TFS vs Tortoise SVN – Advantages in This Scenario

svnteam-foundation-server

This is neither a Holy War invocation nor is it https://stackoverflow.com/questions/661389/tfs-vs-svn – This question is much more specific and would potentially make a team of developers very happy:

I used an earlier version of TFS for two years but I have not used it for years. What advantages does it have over Tortoise SVN? For example, does the merging work seemlessly or does it involve a lot of manual work; and does the shelving actually work (we could not get it working)?

The Platform is Windows (does TFS run on anything else) and the intended use is version control through Visual Studio 2008 / 2010 with the scope for Continuous Integration on x86 or 64bit build servers (depending on the product).

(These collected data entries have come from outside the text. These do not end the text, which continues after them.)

In 0.114 12.652 0.959
O 8.502 6.262 1.082
O 5.943 5.245 1.173
O 6.437 11.751 1.179
Ga 2.799 5.827 1.288
O 1.085 10.764 1.284
O 6.178 8.427 1.528
O 11.379 11.299 1.647
O 6.105 1.528 1.725
In 12.405 6.584 1.748
O 3.608 7.383 1.717
Ga 12.49 9.651 1.791
Ga 11.859 2.643 1.923
O 1.841 0.591 2.018
O 3.812 10.136 1.983
O 0.7 3.156 2.102
In 5.219 3.495 2.076
O 8.941 1.096 2.225
O 3.177 4.321 2.229
O 0.976 8.299 2.212
In 7.482 10.05 2.168
Ga 7.302 0.175 2.404
In 9.65 4.732 2.383
In 2.756 11.755 2.543
In 7.11 6.622 2.619
O 12.109 0.803 2.679
O 8.39 11.627 3.106
In 4.658 8.592 3.158
In 10.301 12.57 3.169
O 10.895 3.303 3.305
O 8.28 8.438 3.378
O 10.999 6.448 3.479
O 11.841 9.304 3.515
O 8.008 5.059 3.607
O 0.814 6.005 3.64
In 0.89 0.838 3.918
In 1.908 4.113 3.898
Ga 1.416 7.759 3.92
O 6.016 10.019 4.026
O 5.381 3.315 4.058
O 5.739 7.052 4.063
In 10.189 8.26 4.131
O 1.193 11.572 4.146
O 6.655 0.591 4.191
O 3.854 12.404 4.294
O 3.151 7.901 4.445
O 2.479 2.106 4.498
Zn 4.489 1.666 4.614
Zn 8.185 1.623 4.773
O 10.933 11.297 4.757
Ga 12.62 10.448 4.882
O 9.932 0.904 4.959
Zn 6.849 4.329 4.973
In 12.106 5.55 5.121
In 5.868 11.824 5.062
O 0.253 3.716 5.227
O 0.644 8.709 5.292
In 7.338 8.96 5.347
In 11.248 2.545 5.358
In 4.349 6.585 5.586
O 2.997 4.814 5.664
O 0.013 1.146 5.809
O 10.438 4.505 5.787
In 2.519 11.509 5.866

There would any ever be one develop stream per product. Projects would typically last less than two weeks (large pieces of work would be broken down into these discrete chunks of this size). The maximum team size to work simultaneously on a product would be less than six developers. Checkins on a branch would occur at any time (only explicit rule is that it builds). Merges back into the trunk (head) occur after project completion.

Running a TFS trial is likely to be costly to a business. Therefore, I have asked the question on here. I want to hear answers from those who already know (as well as those who anticipate pitfalls). There is no point reinventing the wheel. It makes no sense to incur unnecessarly research costs.

To reiterate: my major concern is merging. I know SVN Tortoise works (it has a few quirks around ASP.Net .csproj files but I can live with that) but TFS is supposed to have a great deal of features. I want the best deal for the devs.

Best Answer

Both will do what you need. At my last job we started with SVN and moved to TFS later. Our team consisted of 8 developers and 3 QAs.

TFS was nice b/c it had built in VS support, built in ticket tracking, and you could lock files. We also used the SharePoint to keep track of all the documents and meeting notes for each project. It was a very nice and integrated....but it was also bloody expensive.

SVN was fine for our purposes though. That with a wiki and Jira and we were good. The only reason why we changed was b/c management decided we needed to be a Microsoft Shop.

I would say it's a nice tool if you can justify the cost and overhead. If not, you can't go wrong with SVN.